June 21, 2014
Maine

First Wind sees setbacks in Maine

By Erin Ailworth, Globe Staff | The Boston Globe | June 21, 2014 | www.bostonglobe.com

First Wind Holdings Inc., a dominant player in New England’s wind energy industry, has sustained legal setbacks in Maine that threaten some of the Boston-based developer’s proposed projects there.

First Wind owns or operates wind farms on 12 sites in six states, including five locations in Maine capable of generating enough power for 90,000 homes. Efforts to expand recently have met hurdles.

The latest comes from the Maine Board of Environmental Protection. Earlier this month, it upheld a decision by state regulators to deny a permit for a 16-turbine, 48-megawatt project that First Wind had hoped to build on Bowers Mountain in a remote section near the border with New Brunswick, Canada.

Allowing the Bowers wind farm, the board determined, would adversely affect the views around nine scenic lakes considered of “state or national significance,” said Cynthia S. Bertocci, executive analyst for the board.

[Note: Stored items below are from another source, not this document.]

DFT results

wolframite indium orthotantalate, uniaxially strained by -0.5% along [010]; r2SCAN meta-GGA; strain-induced change in total energy 0.160 meV atom⁻¹; uniaxial stress σ (positive in tension) -0.852 GPa
La3Ni2 (Fmmm, orthorhombic); HSE06 hybrid DFT; electronic density of states near the Fermi level (within about 0.4 eV) 0.856 states/eV per atom
Ca2HgCuP2 (P-6m2, hexagonal); PET-MAD-S 1.6 (machine-learned potential); bulk modulus B 63 GPa
Fe2Sb2O7 (C2/m, monoclinic); DFT (PBEsol) (remark: not the ground state); frequency of the lowest Γ-point optical mode (negative values denote imaginary frequencies) -64.43 cm-1
AuIn4 (Ccce, orthorhombic); r2SCAN+SOC; electronic density of states near the Fermi level (within about 0.4 eV) 0.376 states/eV per atom
TlPbTeCl (R3m, rhombohedral); rSCAN; direction-averaged hole mass mh (harmonic mean) 0.391 mₑ
V3Cr (P4/mmm, tetragonal); DFT-LDA (remark: without LO-TO splitting); maximum zone-center phonon frequency (no LO-TO splitting) 311 cm-1
In5NP4 (Imm2, orthorhombic); B3LYP; calculated direct band gap 0.677 eV
ScPtAl (P-62m, hexagonal); PET-MAD-S 1.6 (machine-learned potential); bulk modulus B 112 GPa
Zn2GeSiN4 (Pm); PET-OMAD-S (machine-learned potential); mean atomic volume 11.0 Å3/atom
Cu2ZnGeTe4 (I-42m); PET-MAD-S 1.6 (machine-learned potential); mean κ_lat (T = 300 K) 11.15 W/m·K; lattice thermal conductivity κ⊥ (normal to c) at 300 K 11.46 W/m·K; c-axis lattice thermal conductivity at 300 K 10.54 W/m·K; average κL at 300 K (isotopically pure) 11.48 W/m·K [expt.: thermal conductivity 3.8 W/(m K) (295 K, less the electrons' part, room-temperature lattice conductivity)]
Ba2LaRuO6 (R-3, rhombohedral), +0.75% (0001) biaxial strain; evGW0@r2SCAN (remark: not the ground state); calculated bandgap energy 2.11 eV
YSc2AlN4 (Cmmm, orthorhombic), +3.6% equibiaxial strain in (010), other strain components zero; r2SCAN meta-GGA; calculated bandgap energy 0.75 eV
AgBrCl (P21/m, monoclinic), uniaxially strained by +2% along [010]; GFN1-xTB (tight binding) (remark: doubtful: it relaxed to a cell whose proportions differ from the given one's by over 8%); electronic density of states near the Fermi level (within about 0.2 eV) 0.790 states/eV per atom; strain-induced change in total energy 1.785 meV atom⁻¹; uniaxial stress σ (positive in tension) 0.937 GPa
ordered In1.5Al0.5S3 (Cm, monoclinic); HSE06+D3(BJ); calculated direct band gap 1.851 eV; direction-averaged hole mass mh (harmonic mean) 0.886 mₑ
YLuNb2O8 (Cm); r2SCAN+D3(BJ)-ATM; calculated direct band gap 4.175 eV
BaPt2Cu2 (I4/mmm, tetragonal); r2SCAN+SOC; calculated bandgap energy 0.00 eV
ScCa2BiO6 (R3, rhombohedral), +3.38% shear, axes [0001] and [11-20]; GLLB-SC; calculated bandgap energy 4.39 eV
YLaCu (Cmcm, orthorhombic); WC (remark: without LO-TO splitting); maximum zone-center phonon frequency (no LO-TO splitting) 166 cm-1
K2CaCl4 (C2/m), +1% biaxial strain in the (010) plane; r2SCAN meta-GGA; strain-induced change in total energy 0.703 meV atom⁻¹; ⟨σ∥⟩ (tension positive) 0.380 GPa
YNi2Ge (R-3m, rhombohedral); DFT (PBEsol); ρ × λ (directional average) 9.263 10⁻¹⁶ Ω m²; (ρλ)_ab 7.700 10⁻¹⁶ Ω m²; c-axis resistivity scaling figure of merit (ρ0λ) 15.59 10⁻¹⁶ Ω m²; Poisson's ratio from the Hill-averaged bulk and shear moduli 0.323; vL (polycrystal) 4.902 km s⁻¹; polycrystalline shear wave velocity 2.506 km s⁻¹
KSrHgSb (F-43m); PET-MAD-S 1.6 (machine-learned potential); mean atomic volume 33.3 Å3/atom
10H-carborundum (P3m1, trigonal), +1% equibiaxial strain in (10-10), other strain components zero; DFT (PBEsol) (remark: without LO-TO splitting); maximum zone-center phonon frequency (no LO-TO splitting) 919 cm-1 [expt.: unstrained SiC (3C (zinc blende), F-43m): highest zone-centre phonon 797.5 cm⁻¹ (292 K, FTIR reflectance)]
Mo2AlNi (Cmmm, orthorhombic); DFT-LDA (remark: doubtful); electronic density of states near the Fermi level (within about 0.2 eV) 0.800 states/eV per atom
HfVSi (P4/nmm, tetragonal); WC; electronic density of states near the Fermi level (within about 0.2 eV) 0.451 states/eV per atom
Pd2AgCu3 (P4/mmm, tetragonal); r2SCAN+SOC; E_f -0.07 eV/atom
HgPb3S3Se (Pmmm, orthorhombic); r2SCAN meta-GGA; E_f -0.51 eV/atom
NaAgAu2Se2 (C2/m, monoclinic); PET-OMat-S (machine-learned potential); frequency of the lowest Γ-point optical mode (negative values denote imaginary frequencies) -52.69 cm-1
ordered Mg0.5Cd0.5Se0.5S0.5 (Pmm2, orthorhombic); rVV10 (remark: without LO-TO splitting); maximum zone-center phonon frequency (no LO-TO splitting) 258 cm-1
AuCu2In (P4/mmm, tetragonal); r2SCAN meta-GGA; E_f -0.06 eV/atom
LiO (dilithium peroxide) (P-62m, hexagonal), at 9 GPa; PET-OMat-S (machine-learned potential); mean κ_lat (T = 300 K) 9.447 W/m·K; lattice thermal conductivity κ⊥ (normal to c) at 300 K 8.457 W/m·K; c-axis lattice thermal conductivity at 300 K 11.43 W/m·K; average κL at 300 K (isotopically pure) 9.489 W/m·K
MoWRh6 (P-6m2); AM05+SOC; electronic density of states near the Fermi level (within about 0.4 eV) 0.767 states/eV per atom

“The project met the other standards of the law for things like noise,” Bertocci said, but the deal breaker was the effect on “the scenic impact of these special lakes.”

First Wind spokesman John Lamontagne said the company is “very disappointed” by the board’s decision. First Wind could appeal to Maine’s Supreme Judicial Court.

“We’ve been working hard on this project for a number of years. We revised the project several years ago to meet some of the concerns,” he said. “We don’t know what our next steps are.”

In March, the Maine Supreme Judicial Court vacated the state Public Utility Commission’s approval of a deal that included a joint venture under which First Wind hoped to build several wind farms in Maine, Vermont, and New York. The proposed partnership with the Nova Scotia-based Emera Inc., the parent company of Bangor Hydro-Electric Co. and several other utilities, was sent back to the Maine Public Utility Commission for further review.

Lamontagne said First Wind remains “very hopeful” that the joint venture will ultimately be approved, particularly after the state’s public advocate, who represents ratepayers, reversed his office’s previous position and decided to support the deal.

The recent decisions from regulators and the court, Lamontagne added, have no impact on other First Wind projects under development. A 51-megawatt farm has been permitted while a 147-megawatt project in Aroostoock County has started construction.

In Utah, First Wind recently finalized deals under which the power produced by a planned 320-megawatt solar development will be purchased by the utility Rocky Mountain Power, a division of PacifiCorp and part of Berkshire Hathaway Energy. The company began developing solar projects about a year ago and recently completed two Massachusetts installations, in Warren and Millbury.

The Utah development, a combination of four sites in Beaver and Iron counties, is expected to generate enough power for 90,000 homes. Construction is scheduled to begin next year.

The anti-wind-power group Friends of Maine’s Mountain applauded the setbacks to First Wind, which they view as an “aggressive” developer of expensive projects. Christopher O’Neil, a spokesman for the advocacy group, said the organization believes wind energy will ultimately prove economically uncompetitive as New England states begin to use more hydropower from Canada and domestically drilled natural gas from Pennsylvania.

“When those two things happen,” O’Neil said, “First Wind is likely to go the way of the Pet Rock,” making a reference to a 1970s fad.